Churchill set out a blueprint for the EU after the Second World War
In the first of a five-part series on Britain’s ambiguous attitude to continental Europe, Sean O'Grady reveals how such a stance predated even the EEC, and has led to it playing a game of catch-up thereafter
Given how bulkily he towers over the European debate, and has since the end of the Second World War, maybe a good starting point for assessing Britain’s troubled, ambiguous, and now emotionally charged relationship with Europe is with Winston Churchill. Although various notions of a more politically united Europe had been floated over the years (excluding the imperial designs of Napoleon and Hitler, of course), these had mostly been idealistic and academic; few practising politicians, and none of the stature of Churchill, had put forward such a vision.

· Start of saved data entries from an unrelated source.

DFT results

monoclinic silver mercury iridium fluoride Ag2HgIrF8 in P2/m, No. 10 by r2SCAN -> total magnetic moment per atom 0.00 μB/atom
orthorhombic intermetallic Ag5Zn2Sn in Immm, No. 71 by r2SCAN -> ⟨V_Bader⟩(Ag) 18.0 Å^3, ⟨V_Bader⟩(Zn) 14.2 Å^3, ⟨V_Bader⟩(Sn) 23.1 Å^3
monoclinic Ag7SeS3 in Cm, No. 8 by r2SCAN -> formation energy per atom -0.08 eV atom⁻¹
monoclinic intermetallic Mg8Pd2In in C2/m, No. 12 by r2SCAN -> minimum magnesium–palladium bond distance d_min 2.67 angstrom, minimum magnesium–indium bond distance d_min 2.94 angstrom
YSc4Ru5 in P4/mmm by r2SCAN -> bulk resistivity times mean free path along the axis where the product is largest 9.11 ×10⁻¹⁶ Ω m²
Rb3Mg2SnBr9 in P-3m1 by HSE06 -> theoretical lowest direct bandgap 3.71 eV, theoretical SOC-corrected band gap 3.04 eV, theoretical minimum vertical band gap in the presence of SOC 3.65 eV
NpPuN3 in C2/m, 237Np Mössbauer spectrum by r2SCAN -> neptunium isomer shift referenced to NpAl2 -34 mm/s
Tl2Co3F8 in C2/m by r2SCAN+U+rVV10 -> conduction-band effective mass 1.30 m0
tetragonal intermetallic V2Co9Ni in P4/mmm, No. 123 by r2SCAN -> mean imaginary part of the interband dielectric function from 800 to 2500 nm 60
orthorhombic barium vanadium nitride Ba2VN3 in Cmce, No. 64 by r2SCAN -> splitting of the top two valence bands 0.07 eV
orthorhombic intermetallic La6MgAg5 in Immm, No. 71 by r2SCAN -> bulk modulus B 50 GPa
triclinic lead manganese chromium oxide Pb2Mn2CrO9 in P-1, No. 2 by r2SCAN+U -> Cr-site Vzz -1.60 ×10²¹ V/m², EFG asymmetry parameter η at the Cr site 0.75, magnitude of the Cr quadrupole coupling constant 5.79 MHz, highest Cr NQR frequency 3.16 MHz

Computed values

| Crystal | Symmetry | Case | Theory | Closest separation of the Hf atom pair [Å] |
|---|---|---|---|---|
| Pb5HfO8 | P1 | middle pair | HSE06 | 3.814 |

Computed values

Calculations on tetragonal intermetallic CaRh2In in P4/mmm, tetragonal with r²SCAN yield a hyperbolic window width of 0.00 eV and a mean interband ε″ (800–2500 nm) of 24.
Calculations on monoclinic intermetallic Mg2AuGa in P21/m, monoclinic with r²SCAN yield a hyperbolic window width of 0.00 eV and a mean interband ε″ (800–2500 nm) of 35.
With r²SCAN, we obtain for orthorhombic intermetallic AgAuZn3 in Cmcm, orthorhombic a hyperbolic window width of 0.00 eV and a mean interband ε″ (800–2500 nm) of 58.
With r²SCAN, we obtain for tetragonal nickel tin antimonide Ni5SnSb in P4/mmm, tetragonal a hyperbolic window width of 0.00 eV and a mean interband ε″ (800–2500 nm) of 53.
Calculations on Mg2RhPd2Zn5 in P4/mbm with r²SCAN yield a hyperbolic window width of 0.00 eV and a mean interband ε″ (800–2500 nm) of 27.
With r²SCAN, we obtain for tetragonal intermetallic YMgGa6 in P4/mmm, tetragonal a hyperbolic window width of 0.00 eV and a mean interband ε″ (800–2500 nm) of 65.
Calculations on orthorhombic intermetallic LaNiIn4 in Pmma, orthorhombic with r²SCAN yield a hyperbolic window width of 0.00 eV and a mean interband ε″ (800–2500 nm) of 46.
Calculations on tetragonal magnesium nickel silicide MgNi4Si2 in I4/mcm, tetragonal with r²SCAN yield a hyperbolic window width of 0.00 eV and a mean interband ε″ (800–2500 nm) of 30.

Tl2SeCl2Br4(101) slab [I4/m], slab thickness = 5.8 Å; LDA; electron affinity (EA): 4.87 eV
Sn2Te5(100) slab [C2/m], slab thickness = 11.7 Å; HSE06; calculated Eg^dir: 1.350 eV
Al3B2P4As [Cm]; PBEsol; lowest optical-branch frequency at the BZ center (negative for an imaginary mode): 82.27 cm^-1
Nb3VRu4 [P4/mmm], neutral vanadium-site vacancy, 32-atom supercell, referenced to the pure elements; PET-OMat-S (machine-learned potential); energy of formation: 2.15 eV
Ti6IrPd [Pm-3]; HISS; N(E) within ~0.4 eV of EF: 0.880 states/eV per atom
Pd5Ni2 [I4/mmm], (100) surface, 4.0 Å film; SevenNet-0 (machine-learned potential); specific surface energy: 1.64 J/m²
ZrTi3Ge3Si5 [P2], Ga substituting for Ge (next to 2 Ge, 7 Si, 3 Ti and 2 Zr), 1 in 9; PBEsol; N(E) within ~0.4 eV of EF: 0.396 states/eV per atom
Sr2Mn4SiGe3 [Amm2]; SevenNet-l3i5 (machine-learned potential) (remark: doubtful: it relaxed to a cell whose proportions differ from the given one's by over 8%); bulk modulus: 55 GPa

Within r2SCAN meta-GGA, Mg₂FeH₆ (Fm3̄m, No. 225) (remark: doubtful) is found to have a directionally averaged hole effective mass (harmonic mean) of 6.734 m_0. Within GGA-PBEsol, CsCdP (P6₃/mmc, No. 194) is found to have a directionally averaged hole effective mass (harmonic mean) of 0.086 m_0, a G_Hill of 19.94 GPa, a Young's modulus E in the Hill approximation of 49.50 GPa, a single-crystal elastic constant C11 of 82.92 GPa and a single-crystal elastic constant C12 of 30.72 GPa. Within GGA-PBEsol, Fr₂RbH₃ (I4/mmm, No. 139) is found to have a directionally averaged hole effective mass (harmonic mean) of 0.576 m_0, a G_Hill of 7.92 GPa, a Young's modulus E in the Hill approximation of 18.86 GPa, a single-crystal elastic constant C11 of 19.93 GPa and a single-crystal elastic constant C12 of 7.99 GPa. NaScCu₂Cl₆ (R3̄, No. 148) was studied in BEEF-vdW (remark: doubtful), where its directionally averaged hole effective mass (harmonic mean) equals 4.002 m_0. Cs2GaCl5 (I4mm) was studied in r2SCAN meta-GGA (remark: doubtful), where its directionally averaged hole effective mass (harmonic mean) equals 2.935 m_0. Within r2SCAN meta-GGA, CsAuBr₆ (R3̄, No. 148) (remark: doubtful) is found to have a directionally averaged hole effective mass (harmonic mean) of 2.020 m_0. SrCaCdTeO₆ (Cm, No. 8) was studied in AM05, where its directionally averaged hole effective mass (harmonic mean) equals 1.489 m_0. Mg₂Sb₂S₄BrCl (Cm, No. 8) was studied in r2SCAN meta-GGA, where its directionally averaged hole effective mass (harmonic mean) equals 2.172 m_0, its ω_max(Γ) of the simulation cell equals 341.8 cm-1 and its ΔE_mix vs. C2/m MgSbS₂Br and C2/m MgSbS₂Cl equals -1.144 meV/atom. Within GGA-PBEsol, GaAl₂NP₂ (Imm2, No. 44) is found to have a directionally averaged hole effective mass (harmonic mean) of 0.518 m_0, a G_Hill of 57.40 GPa, a Young's modulus E in the Hill approximation of 145.7 GPa, a Hill-averaged Poisson ratio of 0.270 and a HV (empirical estimate) of 8.667 GPa. Within rVV10, ZrTiSnS₆ (Cm, No. 8) is found to have a directionally averaged hole effective mass (harmonic mean) of 0.738 m_0. CsRbSe (F4̄3m, No. 216) was studied in MS1 (remark: doubtful), where its directionally averaged hole effective mass (harmonic mean) equals 2.567 m_0. Within TM, Ga₂SiS (I4̄2d, No. 122) (remark: doubtful) is found to have a directionally averaged hole effective mass (harmonic mean) of 0.521 m_0. Within DFT-LDA, InAlS2 (Cm) is found to have a directionally averaged hole effective mass (harmonic mean) of 0.288 m_0, a G_Hill of 18.56 GPa, a Young's modulus E in the Hill approximation of 46.38 GPa, a Hill-averaged Poisson ratio of 0.249 and a longitudinal wave speed cL in a polycrystal of 3.826 km/s. Ge2BiGaTe5 (Cm) was studied in DFT-LDA, where its directionally averaged hole effective mass (harmonic mean) equals 0.298 m_0. Within rev-vdW-DF2, CsKPdSi₂ (P6̄m2, No. 187) (remark: doubtful) is found to have a directionally averaged hole effective mass (harmonic mean) of 0.667 m_0. CsRbLi₂Br₄ (Amm2, No. 38) was studied in MS1 (remark: doubtful), where its directionally averaged hole effective mass (harmonic mean) equals 1.842 m_0.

Yet, in a speech in Zurich in 1946, Churchill did precisely that, and in terms that would still make the Eurosceptics of today squirm, not least with embarrassment at the way they lazily invoke his memory and reputation to “get Brexit done”. Only one year after the end of the war, Churchill told his startled audience this:
“If Europe were once united in the sharing of its common inheritance, there would be no limit to the happiness, to the prosperity and glory which its three or four hundred million people would enjoy. Yet it is from Europe that have sprung that series of frightful nationalistic quarrels, originated by the Teutonic nations, which we have seen even in this twentieth century and in our own lifetime, wreck the peace and mar the prospects of all mankind.